In scanning through the best performing funds year- to-date in ETF land, but excluding leveraged longs for obvious reasons, we see an ETF that is not likely well known but has been slowly attracting assets nonetheless.
CNXT (Market Vectors ChinaAMC SME-ChiNext ETF, Expense Ratio 0.68%) debuted in late July of last year, and has grown to about $68.6 million in assets under management.
CNXT interestingly is borrowing its symbol from a former Internet Bubble age tech high-flier, Conexant Systems, which is of course no longer a listed company. In spite of the not so obvious fund title in identifying the investment strategy, this ETF is classified in the “China Equity” category, and from a market cap standpoint is a “Mid-Cap” fund.
It tracks the SME-ChiNext 100 Index and according to fund literature is “Intended to track the performance of the 100 largest and most liquid stocks listed and trading on the Small and Medium Enterprise (SME) Board and the ChiNext Board of the Shenzhen Stock Exchange.
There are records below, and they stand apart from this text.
First-principles data

formula, space group, functional, result
Te17Se12, "P1, no. 1", a fit to the RPA's screening (on r2SCAN's bands), range-separation parameter μ 1.12 Å⁻¹
CdGe(SO4)2, "C2/m, no. 12", r²SCAN, shear modulus of elasticity 26 GPa; Young's modulus 67 GPa
half-Heusler TiPtSn, "F-43m, no. 216", r2SCAN+rVV10, crystal density 10.23 g/cm³; decomposition energy (negative if stable) -244 meV/atom; E_coh per atom 5.77 eV per atom
Zn26PtO27, "I4/mmm, no. 139", r2SCANh, calculated bandgap 1.36 eV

A-Shares are companies incorporated in China that trade on the Shanghai and Shenzhen Stock Exchanges, are quoted in Renminbi (RMB), and are only available to domestic Chinese investors, Qualified Foreign Institutional Investors (QFIIs), and Renminbi Qualified Foreign Institutional Investors (RQFIIs).”
Since the exposure is to Chinese Mid-Caps, most of the holdings including some of the top weightings are likely not well known to most, as we see the top five names as Suning Appliance Co Ltd (3.64% weighting), Hangzhou Hikvision Digital Technology C (2.78%), East Money Information Co Ltd (2.43%), Leshi Internet Information & Technology (2.33%), and Suzhou Gold Mantis Construction Decoration (2.05%).